Categorized under the School of the Arts and classified as a post-baccalaureate undergraduate degree, the 24-credit hour certificate program is under the direction of Chafin and the executive director of creative entrepreneurship Matt Woolman.

“The AMPT program is meant to target alumni from VCU and also professionals who are working or living around Richmond who wish to develop a skill set in the technologies related to media production,” Woolman said. “Anybody wishing to develop the skills needed to capture, develop and produce stories, this program is for them.”

The concept for the program began more than two years ago, with faculty in the school of the arts and members of the local production studio, In Your Ear, outlining the curriculum. The program’s goal is to provide higher-level audio production and technology education at an affordable cost for VCU School of the Arts students looking to expand their skill set after completing their undergraduate degree.

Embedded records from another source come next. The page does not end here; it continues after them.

Relaxed structures: SrZnSbH

In SrZnSbH, every Zn atom was replaced by Mg or Cd. Each began in the structure of SrZnSbH, and the atoms and the lattice relaxed within its symmetry.

SrZnSbH (P3m1), relaxed in PBEsol (Quantum ESPRESSO):
{"group": "P3m1", "cell": {"a": 4.401, "c": 4.872}, "sites": [["H", "1b", "1/3", "2/3", 0.0599], ["Sb", "1c", "2/3", "1/3", 0.5477], ["Sr", "1a", 0, 0, 0.0024], ["Zn", "1b", "1/3", "2/3", 0.4084]]}

SrZnSbH (P3m1), relaxed in LDA (GPAW):
{"group": "P3m1", "cell": {"a": 4.348, "c": 4.813}, "sites": [["H", "1b", "1/3", "2/3", 0.06], ["Sb", "1c", "2/3", "1/3", 0.5469], ["Sr", "1a", 0, 0, 0.0027], ["Zn", "1b", "1/3", "2/3", 0.4088]]}

SrZnSbH (P3m1), relaxed in HSE06 (VASP):
{"group": "P3m1", "cell": {"a": 4.456, "c": 5.023}, "sites": [["H", "1b", "1/3", "2/3", 0.0669], ["Sb", "1c", "2/3", "1/3", 0.5442], ["Sr", "1a", 0, 0, 0.9978], ["Zn", "1b", "1/3", "2/3", 0.4095]]}

SrMgSbH (P3m1), relaxed in PBEsol (Quantum ESPRESSO):
{"group": "P3m1", "cell": {"a": 4.66, "c": 4.731}, "sites": [["H", "1b", "1/3", "2/3", 0.0347], ["Mg", "1b", "1/3", "2/3", 0.4486], ["Sb", "1c", "2/3", "1/3", 0.5387], ["Sr", "1a", 0, 0, 0.9963]]}

SrMgSbH (P3m1), relaxed in HSE06 (VASP):
{"group": "P3m1", "cell": {"a": 4.655, "c": 5.009}, "sites": [["H", "1b", "1/3", "2/3", 0.0523], ["Mg", "1b", "1/3", "2/3", 0.4332], ["Sb", "1c", "2/3", "1/3", 0.5449], ["Sr", "1a", 0, 0, 0.9881]]}

SrMgSbH (P3m1), relaxed in LDA (SIESTA):
{"group": "P3m1", "cell": {"a": 4.626, "c": 4.684}, "sites": [["H", "1b", "1/3", "2/3", 0.0305], ["Mg", "1b", "1/3", "2/3", 0.4455], ["Sb", "1c", "2/3", "1/3", 0.5445], ["Sr", "1a", 0, 0, 0.9978]]}

SrCdSbH (P3m1), relaxed in PBEsol (Quantum ESPRESSO):
{"group": "P3m1", "cell": {"a": 4.613, "c": 4.998}, "sites": [["Cd", "1b", "1/3", "2/3", 0.4143], ["H", "1b", "1/3", "2/3", 0.0386], ["Sb", "1c", "2/3", "1/3", 0.5739], ["Sr", "1a", 0, 0, 0.9916]]}

SrCdSbH (P3m1), relaxed in LDA (GPAW):
{"group": "P3m1", "cell": {"a": 4.551, "c": 4.912}, "sites": [["Cd", "1b", "1/3", "2/3", 0.4143], ["H", "1b", "1/3", "2/3", 0.037], ["Sb", "1c", "2/3", "1/3", 0.5729], ["Sr", "1a", 0, 0, 0.9942]]}

SrCdSbH (P3m1), relaxed in HSE06 (VASP):
{"group": "P3m1", "cell": {"a": 4.657, "c": 5.162}, "sites": [["Cd", "1b", "1/3", "2/3", 0.4162], ["H", "1b", "1/3", "2/3", 0.0484], ["Sb", "1c", "2/3", "1/3", 0.5689], ["Sr", "1a", 0, 0, 0.9848]]}

SrCdSbH (P3m1), held on the lattice of SrZnSbH, relaxed in r2SCAN (VASP):
{"group": "P3m1", "cell": {"a": 4.442, "c": 5.021}, "sites": [["Cd", "1b", "1/3", "2/3", 0.4088], ["H", "1b", "1/3", "2/3", 0.0378], ["Sb", "1c", "2/3", "1/3", 0.5777], ["Sr", "1a", 0, 0, 0.994]]}

SrCdSbH (P3m1), held on the lattice of SrZnSbH, relaxed in PBEsol (Quantum ESPRESSO):
{"group": "P3m1", "cell": {"a": 4.401, "c": 4.872}, "sites": [["Cd", "1b", "1/3", "2/3", 0.4082], ["H", "1b", "1/3", "2/3", 0.0277], ["Sb", "1c", "2/3", "1/3", 0.584], ["Sr", "1a", 0, 0, 0.9984]]}

SrCdSbH (P3m1), held on the lattice of SrZnSbH, relaxed in HSE06 (VASP):
{"group": "P3m1", "cell": {"a": 4.456, "c": 5.023}, "sites": [["Cd", "1b", "1/3", "2/3", 0.4108], ["H", "1b", "1/3", "2/3", 0.0379], ["Sb", "1c", "2/3", "1/3", 0.5774], ["Sr", "1a", 0, 0, 0.9922]]}

SrCdSbH (P3m1), held on the lattice of SrZnSbH, relaxed in LDA (SIESTA):
{"group": "P3m1", "cell": {"a": 4.382, "c": 4.777}, "sites": [["Cd", "1b", "1/3", "2/3", 0.4069], ["H", "1b", "1/3", "2/3", 0.0232], ["Sb", "1c", "2/3", "1/3", 0.587], ["Sr", "1a", 0, 0, 0.0013]]}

Located below Church Hill at 19th and Broad Street, In Your Ear’s state of the art 18,000 square-foot studio has done audio production for a number of different media, including television shows like “Family Guy,” “Person of Interest,” and the new AMC show, “Turn” — which was filmed in Richmond. The studio has also been responsible for helping produce Grammy-nominated tracks, such as Chris Brown’s “Deuces.”

“When you get into digital media, the sky’s the limit,” Chafin said. “Cable channels, cable and satellite programing, corporate communications, it’s insane how much is out there.”

According to Chafin, about 70 to 80 percent of all audio in film, television, advertising and other media ends up being produced, re-recorded and dubbed over most video.

Students in the program will take four core classes: one advanced core class, two in their chosen concentration, Audio, Video Post or Production, and a final group project capstone class. Story editing, conceptualizing and producing all audio and video is included to ensure students understand work-flow in media production. 

Woolman said the idea for the program has been in the works for a number of years, and Chafin and staff from In Your Ear have already been teaching a number of different classes at VCU as associate professors. With an external, independent studio being the classroom, the program offers students a chance to work with high-caliber industry professionals and see first hand what to expect in the field.

“For two years, we assembled a sort of board of advisors comprising professionals, faculty and students,” Woolman said. “We wanted to get a wide-ranging input from a number of sources, and they ultimately helped hammer out what’s taken shape here.”

Following VCU’s Quest for Distinction strategic plan, the program was accepted in part due to its progressive curriculum and engagement in supporting student and alumni future success.

“Hopefully a program like this will not only prepare people who want to get into the creative side of it, starting film companies or producing independent film,” Chafin said. “We not only want to teach people how to take their art and combine it with some appropriate digital media solution, but we also want to connect them with people in the industry that we think would be a good fit for them.”